I haven't been to any sort of more geeky sort of convention in a rather long time, though I did tend to enjoy them as I spent time around my co-religionists as it were. It's more a thing for the young, if only because I get tired easily and being in large crowds annoy me. :)
As for writing cons,
When I first started looking into publishing, everyone kept saying how important they were, but they mainly seemed like spending a lot of money to be told stuff I could read for free on the internet or the chance. People used to go on about agent and editor contact, but I don't know if it's worth several hundred dollars since it doesn't necessarily change your chances that much (and that's back when I cared about agents).
I was very disappointed to discover that writers' conferences aren't one long orgy. I mean, all my life I've been hearing about the "author lifestyle" and all my life I have been working fourteen hours a day, just like I used to when I was a merchant banker or when I worked in advertising, so when does the orgy start?

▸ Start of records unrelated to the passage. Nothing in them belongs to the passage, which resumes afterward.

Output of a DFT surrogate for materials that may not exist (not simulated directly):

When monoclinic strontium palladium telluride SrPd$_{2}$Te$_{4}$ [P2$_{1}$/m, no. 11] is calculated with ML-r²SCANh, the electronic dielectric constant is 13.2.

When triclinic In$_{2}$Po$_{2}$S$_{9}$Sc$_{4}$Sn [P1, no. 1] is calculated with ML-r²SCAN+rVV10, the formation energy is -1.40 eV per atom.

We ran ML-r²SCAN+rVV10 on orthorhombic C$_{8}$H$_{6}$N$_{2}$O$_{4}$ [C222$_{1}$, no. 20] and found that its predicted energy band gap is 2.59 eV.

We ran ML-r²SCAN+rVV10 with HSE06 band edges on the Tl(10-10)/single-layer HfSe$_{2}$ junction (remark: this method failed a lab check) and found that its electron Schottky barrier is 0.18 eV.

We ran ML-r²SCAN+U on Mg4V2Cr2HgF24 [P21] and found that its effective mass (holes) is 29.3 mₑ.

We ran ML-r²SCAN+rVV10 with HSE06 band edges on the Na$_{2}$O(110)/KLuS$_{2}$(0001) heterojunction and found that its valence band step from KLuS$_{2}$ to Na$_{2}$O is -0.68 eV.

When tetragonal ordered Ba$_{0.5}$Sr$_{0.5}$TiO$_{3}$ [I4mm, no. 107] is calculated with ML-HSE06 (remark: without LO-TO splitting), the maximum zone-center phonon frequency (no LO-TO splitting) is 817 cm-1.

We ran ML-r²SCAN with HSE06 band edges on the V$_{Ge}$ defect in monoclinic Ge [P2$_{1}$, no. 4] (under the most favorable growth conditions for the defect) (remark: further charges may be stable) and found that its midgap formation energy is 2.09 eV.

When cubic intermetallic LiRh$_{2}$Bi (311) [Fm-3m, no. 225] is calculated with ML-r²SCAN+rVV10, the vacuum work function is 3.87 eV.

When Pnma Ca2Si(011) on Pm-3m K3AuO(100) is calculated with ML-r²SCAN+rVV10 with HSE06 band edges, the valence band step from K$_{3}$AuO to Ca$_{2}$Si is 1.42 eV.

When monoclinic potassium scandium protactinium sulfide K$_{2}$Sc$_{2}$PaS$_{6}$ [C2/m, no. 12] is calculated with ML-r²SCAN+rVV10, the effective mass (holes) is 35 mₑ.

We ran ML-r2SCAN on non-crystalline Te$_{0.49}$Si$_{0.34}$Sc$_{0.17}$O$_{1.915}$ (remark: a learned potential made the glass) and found that its static dielectric constant ε$_{0}$ is 11.9.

| Compound | Space group | Case | Theory | Work function Φ [eV] |
|---|---|---|---|---|
| HfTi2Nb3 | Cmmm | (001) surface | ML-r²SCAN | 4.01 |
| YTa8Bi3O24 | P2 | (120) surface | ML-r²SCAN | 3.77 |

Estimates, from a fitted model

For each compound: ML-estimated energy of formation [eV/at.]; ML-estimated room-temperature thermal conductivity [W m⁻¹ K⁻¹]
SnYbSrHS<sub>5</sub>: -1.39 1.4
Sn<sub>2</sub>Rb<sub>2</sub>IF<sub>5</sub>: -2.36 0.8
CsO<sub>3</sub>: -0.68 0.8
InMn<sub>3</sub>: -0.04 6.0
CePt3: -0.94 5.1
La<sub>0.59</sub>Ce<sub>0.41</sub>Sn<sub>3</sub>: -0.62 18
Al<sub>4</sub>Tb: -0.37 25
Mg4Sb2O9: -2.50 7.8
Er<sub>0.1</sub>Y<sub>0.9</sub>As: -1.65 3.2
Cs2Sn3I10: -0.81 0.30
K3Na13Ti3Mo2O20: -2.30 1.5
Lu<sub>4</sub>Sr<sub>3</sub>O<sub>9</sub>: -3.59 2.3
NdSmO<sub>3</sub>: -3.77 2.1
Nb<sub>0.3</sub>V<sub>2.7</sub>S<sub>4</sub>: -1.17 2.9
PrAlAgF7: -3.47 1.0
Mn<sub>0.96</sub>Pb<sub>0.04</sub>Se<sub>2</sub>: -0.60 2.2
P<sub>5</sub>S<sub>4</sub>: -0.19 3.2
AgAlH<sub>4</sub>: 0.04 2.3
Sb<sub>4</sub>Te<sub>5</sub> (P-3m1, #164): -0.12 1.1
LuRhS3: -1.36 3.7
CoNb<sub>2</sub>As: -0.50 10
TbBrO: -3.27 3.1
Na<sub>12</sub>Sb<sub>4</sub>S<sub>13</sub>: -1.00 1.0
Ni<sub>4</sub>Sn<sub>7</sub>Ce<sub>5</sub>: -0.72 1.9
Mo2Be: -0.13 39
KNaO<sub>7</sub>P<sub>2</sub>Zn: -2.49 1.4
SnHg (I4<sub>1</sub>/acd, #142): -0.03 33
ZrN<sub>0.094</sub>C<sub>0.846</sub>: -1.15 27
WIn<sub>3</sub>K<sub>3</sub>N<sub>6</sub>: -0.32 3.8
H4VS5: -0.39 2.4
TlCo<sub>3</sub>: 0.20 15
AgTi<sub>2</sub>As<sub>3</sub>O<sub>12</sub>: -1.95 2.3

Why do I get invited to speak only at the conferences of Elderly Spinsters with Tight Underclothes?
And notice that it isn't even Elderly Spinsters IN Tight Underclothes, oh no, it's been censored to the far less exciting Elderly Spinsters WITH Tight Underclothes. I think somebody's got it in for me...

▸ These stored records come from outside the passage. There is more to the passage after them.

A fitted model's guesses for possibly hypothetical materials.

* P4Sc3Ti (Cmmm): ML-r²SCAN atomisation energy per atom including spin-orbit effects 5.38 eV/atom
* Se2(TeO3)3 (P21/c): ML-HSE predicted smallest direct band-gap energy Eg,dir 4.37 eV
* CaY5 (Amm2): ML-r²SCAN density of states at the Fermi level 0.80 per eV per atom
* RbBaScCl6 (P-31c): ML-r2SCAN with spin–orbit coupling r²SCAN energy gap with spin-orbit interaction 4.61 eV
* Ba8FeRh3 (R-3m): ML-r2SCAN+rVV10 imaginary part of the dielectric function at 633 nm 12.6
* I6InNa2Pu (R3): ML-r2SCAN+rVV10 shifted to the HSE06 gap direct-transition absorption onset at α = 1 × 10⁴ cm⁻¹ 2.35 eV
* Zn3Ag6RhN2 (I4/mmm): ML-r²SCAN electronic density of states at the Fermi level N(EF) 0.261 per eV per atom
* B6HfRh (I4/mmm): ML-r²SCAN imaginary part of the dielectric function at 633 nm 15.5
* Cu4O10SSe (P-31m): ML-r²SCAN Young's modulus 142 GPa
* FeInO2 (R-3m): ML-r²SCAN lattice vibrational free energy at 600 K -86 meV per atom
* Cs2Li2TiSe4 (C2/m): ML-r2SCAN with spin–orbit coupling valence-band linear Rashba/Dresselhaus spin-splitting coefficient 0.0000 eV Å
* MgO4SiV (Pnma): ML-r2SCAN+U hole effective mass along the c axis 25.6 mₑ
* LaNb3O9 (C2): ML-r²SCAN hydrostatic piezoelectric strain coefficient (magnitude) 23.33 pC/N
* AlHfNi2 (P6_3/mmc): ML-r²SCAN predicted band gap with SOC 0.00 eV
* CrIn5Se (P4/mmm): ML-r²SCAN atomic volume 25.1 Å^3/atom
* F4NiRa (Cmc2_1): ML-r²SCAN magnetic energy difference ΔE = E_other − EFM (lowest-energy other order) -53 meV per magnetic atom
* CF6Os (P2_1/m): ML-r2SCAN shifted to the HSE06 gap 589 nm birefringence 0.135
* La5Ru2Sc (I4/mcm): ML-r²SCAN λ at the reflectance dip 508 nm
* YCo2SiAs (I4mm): ML-r²SCAN interband contribution to ε2 at 2 eV 11.8
* Heusler AlHfRh2: ML-r²SCAN lattice vibrational free energy at 200 K 7.6 meV per atom
* B12Nb (P-4m2): ML-r²SCAN interband contribution to ε2 at 1 eV 16.1
* Be2N2Sr (I4/mcm), substitutional C on the N site (C_{N}), growth conditions giving the lowest defect formation energy: ML-r2SCAN with HSE06 band edges (remark: further charges may be stable) formation energy in the +2 charge state with the Fermi level at the valence band maximum 0.36 eV
* CoNiP4 (R-3m): ML-r²SCAN interband contribution to ε2 at 1 eV 11.7
* C9CsGaTe2 (Fmmm): ML-r²SCAN interband contribution to ε2 at 1 eV 4.19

A phrase you hear often on KB is "living the writer lifestyle". I heard it recently from a pornographer who claimed he was "saving literature" -- and he wasn't joking, he meant it! And from a poet so unprofessional he claimed he sent his poems to 60 publishers: there aren't sixty publishers of poetry in all the world, so he must have been sending poetry to publishers who have zero interest in poetry. He too claimed he was saving literature. But these guys actually want to write, and for people to read what they write. There are many others who hate writing but would love to be the centre of attraction, which they fondly imagine writers are because they are writers. It isn't true, of course; most writers are not the centre of attraction, and those who are the soul of the party are witty, not dead earnest like the wannabes, and were charismatic before they became writers. The test is whether, if they could be writers without the bother of writing anything, they would still want to be writers. If the answer is yes, they aren't writers but posers

Andre hasn't told the story here, but in his Writing a Thriller he tells of sitting in a bar in Melbourne with a Nobel Prize winner, who said offhand, something I'll paraphrase as, "Oh, within a few square blocks of this bar live a hundred writers better than any of us. The only difference is we write a few thousand words every day and they don't."

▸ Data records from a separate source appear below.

Machine-learning estimates for possibly hypothetical materials (not calculations).

When F on O's site in Sr2GeO4 (space group P21/c) (in the growth that favours it most) is calculated with ML-r²SCAN with HSE06 band edges (remark: further charges may be stable), the energy of formation for net charge -1 with the electron chemical potential at the VBM is 5.55 eV.

When a S-on-N antisite defect in tetragonal CuGa₃N₂S₂ (space group P-4m2) (growth conditions most conducive to defect formation) is calculated with ML-r²SCAN+rVV10 with HSE06 band edges (remark: further charges may be stable), the energy of formation for net charge -1 with the electron chemical potential at the VBM is 4.54 eV.

We ran ML-r²SCAN+rVV10 with HSE06 band edges on a Ge vacancy defect in orthorhombic MgGeSbAs (space group Ibam) (growth conditions most conducive to defect formation) (remark: further charges may be stable) and found that its energy of formation for net charge -1 with the electron chemical potential at the VBM is 2.60 eV.

We ran ML-r²SCAN with HSE06 band edges on C incorporated on the As sublattice in tetragonal zinc silicon arsenide (space group I-42d) (growth conditions most conducive to defect formation) (remark: further charges may be stable) and found that its energy of formation for net charge -1 with the electron chemical potential at the VBM is 2.48 eV.

We ran ML-r²SCAN with HSE06 band edges on interstitial O in CsK2Yb(PO4)2 (space group P21) (in the growth that favours it most) (remark: further charges may be stable) and found that its energy of formation for net charge -1 with the electron chemical potential at the VBM is 5.10 eV.

We ran ML-r²SCAN+rVV10 with HSE06 band edges on Li incorporated on the Hg sublattice in tetragonal HgCa₂ZnSe₄ (space group I-4) (growth conditions most conducive to defect formation) (remark: further charges may be stable) and found that its energy of formation for net charge -1 with the electron chemical potential at the VBM is 1.36 eV.

We ran ML-r²SCAN with HSE06 band edges on a H interstitial in hexagonal CuSPN (space group P6₃mc) (growth conditions most conducive to defect formation) (remark: further charges may be stable) and found that its energy of formation for net charge -1 with the electron chemical potential at the VBM is 2.53 eV.

We ran ML-r²SCAN+rVV10 with HSE06 band edges on Tb incorporated on the Pd sublattice in monoclinic ZrPdF₆ (space group P2/c) (growth conditions most conducive to defect formation) (remark: further charges may be stable) and found that its energy of formation for net charge -1 with the electron chemical potential at the VBM is 6.01 eV.

When Mn incorporated on the Cu sublattice in tetragonal AgCuAl₂Te₄ (space group I-4) (growth conditions most conducive to defect formation) is calculated with ML-r²SCAN+rVV10 with HSE06 band edges (remark: further charges may be stable), the energy of formation for net charge -1 with the electron chemical potential at the VBM is 3.43 eV.

When Zr incorporated on the Bi sublattice in monoclinic Bi₃In₅S₁₂ (space group C2/m) (growth conditions most conducive to defect formation) is calculated with ML-r²SCAN with HSE06 band edges (remark: further charges may be stable), the energy of formation for net charge -1 with the electron chemical potential at the VBM is 3.04 eV.

When S incorporated on the As sublattice in monoclinic Ge₂SiAs₃ (space group C2/m) (growth conditions most conducive to defect formation) is calculated with ML-r²SCAN+rVV10 with HSE06 band edges (remark: further charges may be stable), the energy of formation for net charge -1 with the electron chemical potential at the VBM is 2.64 eV.

We ran ML-r²SCAN with HSE06 band edges on a H interstitial in triclinic Ba₃Al₄O₉ (space group P-1) (growth conditions most conducive to defect formation) (remark: further charges may be stable) and found that its energy of formation for net charge -1 with the electron chemical potential at the VBM is 5.39 eV.

When a Si-on-S antisite defect in tetragonal Al₂SiS (space group I-42d) (growth conditions most conducive to defect formation) is calculated with ML-r²SCAN with HSE06 band edges (remark: further charges may be stable), the energy of formation for net charge -1 with the electron chemical potential at the VBM is 2.56 eV.

When Nd on Zn's site in AgZn3GaS5 (space group P1) (in the growth that favours it most) is calculated with ML-r²SCAN with HSE06 band edges (remark: further charges may be stable), the energy of formation for net charge -1 with the electron chemical potential at the VBM is 5.66 eV.

We ran ML-r²SCAN with HSE06 band edges on a H interstitial in rhombohedral copper(I) thiocyanate (space group R3m) (growth conditions most conducive to defect formation) (remark: further charges may be stable) and found that its energy of formation for net charge -1 with the electron chemical potential at the VBM is 2.61 eV.

We ran ML-r²SCAN+rVV10 with HSE06 band edges on Sb incorporated on the Pb sublattice in monoclinic lead diselenide (space group P2₁/c) (growth conditions most conducive to defect formation) (remark: further charges may be stable) and found that its energy of formation for net charge -1 with the electron chemical potential at the VBM is 0.95 eV.

We ran ML-r²SCAN with HSE06 band edges on Br incorporated on the O sublattice in monoclinic sodium aluminum molybdate (space group C2/c) (growth conditions most conducive to defect formation) (remark: further charges may be stable) and found that its energy of formation for net charge -1 with the electron chemical potential at the VBM is 7.23 eV.

We ran ML-r²SCAN+rVV10 with HSE06 band edges on In incorporated on the Ge sublattice in orthorhombic germanium monosulfide (space group Pnma) (growth conditions most conducive to defect formation) (remark: further charges may be stable) and found that its energy of formation for net charge -1 with the electron chemical potential at the VBM is 1.55 eV.

When N incorporated on the S sublattice in triclinic Lu₅GaS₉ (space group P-1) (growth conditions most conducive to defect formation) is calculated with ML-r²SCAN with HSE06 band edges (remark: further charges may be stable), the energy of formation for net charge -1 with the electron chemical potential at the VBM is 3.51 eV.

We ran ML-r²SCAN+rVV10 with HSE06 band edges on F on S's site in HfS3 (space group P21/m) (in the growth that favours it most) (remark: further charges may be stable) and found that its energy of formation for net charge -1 with the electron chemical potential at the VBM is 3.57 eV.

When Si on Bi's site in FrBiF4 (space group Pnma) (in the growth that favours it most) is calculated with ML-r²SCAN with HSE06 band edges (remark: further charges may be stable), the energy of formation for net charge -1 with the electron chemical potential at the VBM is 6.82 eV.

When a W vacancy defect in triclinic Ti₃Nb₂Cu₂₄W₃Se₃₂ (space group P1) (growth conditions most conducive to defect formation) is calculated with ML-r²SCAN with HSE06 band edges (remark: further charges may be stable), the energy of formation for net charge -1 with the electron chemical potential at the VBM is 2.41 eV.

We ran ML-r²SCAN with HSE06 band edges on a Gd vacancy defect in orthorhombic Gd₃BO₆ (space group Cmc2₁) (growth conditions most conducive to defect formation) (remark: further charges may be stable) and found that its energy of formation for net charge -1 with the electron chemical potential at the VBM is 6.21 eV.

We ran ML-r²SCAN with HSE06 band edges on an O-on-Sb antisite defect in hexagonal Ba₃(BO₃)Sb (space group P6₃/mmc) (growth conditions most conducive to defect formation) (remark: further charges may be stable) and found that its energy of formation for net charge -1 with the electron chemical potential at the VBM is 3.96 eV.

We ran ML-r²SCAN with HSE06 band edges on Mg on In's site in InAlP2 (space group P-4m2) (in the growth that favours it most) (remark: further charges may be stable) and found that its energy of formation for net charge -1 with the electron chemical potential at the VBM is 1.45 eV.

When Co incorporated on the Sc sublattice in hexagonal copper scandium oxide (space group P6₃/mmc) (growth conditions most conducive to defect formation) is calculated with ML-r²SCAN with HSE06 band edges (remark: further charges may be stable), the energy of formation for net charge -1 with the electron chemical potential at the VBM is 2.02 eV.

When Sb incorporated on the Se sublattice in ullmannite-type BiIrSe (growth conditions most conducive to defect formation) is calculated with ML-r²SCAN with HSE06 band edges (remark: further charges may be stable), the energy of formation for net charge -1 with the electron chemical potential at the VBM is 1.29 eV.

When a Se vacancy defect in monoclinic Al₁₂Cd₃Sb₁₃TeSe₄ (space group Pc) (growth conditions most conducive to defect formation) is calculated with ML-r²SCAN+rVV10 with HSE06 band edges (remark: further charges may be stable), the energy of formation for net charge -1 with the electron chemical potential at the VBM is 2.52 eV.

We ran ML-r²SCAN+rVV10 with HSE06 band edges on a H interstitial in monoclinic BiGaTe (space group Cm) (growth conditions most conducive to defect formation) (remark: further charges may be stable) and found that its energy of formation for net charge -1 with the electron chemical potential at the VBM is 2.32 eV.

We ran ML-r²SCAN with HSE06 band edges on a H interstitial in tetragonal Zn₄BeS₅ (space group I-4m2) (growth conditions most conducive to defect formation) (remark: further charges may be stable) and found that its energy of formation for net charge -1 with the electron chemical potential at the VBM is 4.42 eV.

We ran ML-r²SCAN+rVV10 with HSE06 band edges on a Be vacancy defect in tetragonal LiBe₂AlSe₄ (space group I-4) (growth conditions most conducive to defect formation) (remark: further charges may be stable) and found that its energy of formation for net charge -1 with the electron chemical potential at the VBM is 2.85 eV.

When F incorporated on the S sublattice in monoclinic BiGaIr₂S₆ (space group P2₁/m) (growth conditions most conducive to defect formation) is calculated with ML-r²SCAN with HSE06 band edges (remark: further charges may be stable), the energy of formation for net charge -1 with the electron chemical potential at the VBM is 2.62 eV.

It could be true. There's a certain amount of talent involved, but in the main it is just plain hard work until you get it right. Not so much different from engineering!

Anyways, I'm a legend in my own mind.
Does that sound artsy enough to pass for a writer? Or do I actually have to sell books too??
:P
K. A. wrote: "Anyways, I'm a legend in my own mind.
I'd be perfectly satisfied being a legend in my bank account.
I'd be perfectly satisfied being a legend in my bank account.


Kench!
I just had a visit from a friend from Devon who complained that Vancouverites don't dress up for the street. What would one expect from a) The city whose inhabitants are called 'granolas' by Canada's easterners (meaning, as I had to explain to her, we are outdoorsy folk and we tend to eat healthy), and b) the city in which Lulu Lemon garments were founded and are still largely constructed. Of course she could not resist hugging its ancient trees when I schlepped her off to Stanley Park, and had the good sense to wear sturdy slacks and boots.

I wish I had my bloodstained bomber jacket back, now that I'm such an artiste. Maybe I'll buy another one, and thigh boots to go with it, and move to Vancouver...
She makes a distinction between people who want to write as a career and people who just want to get prestige by having a book published.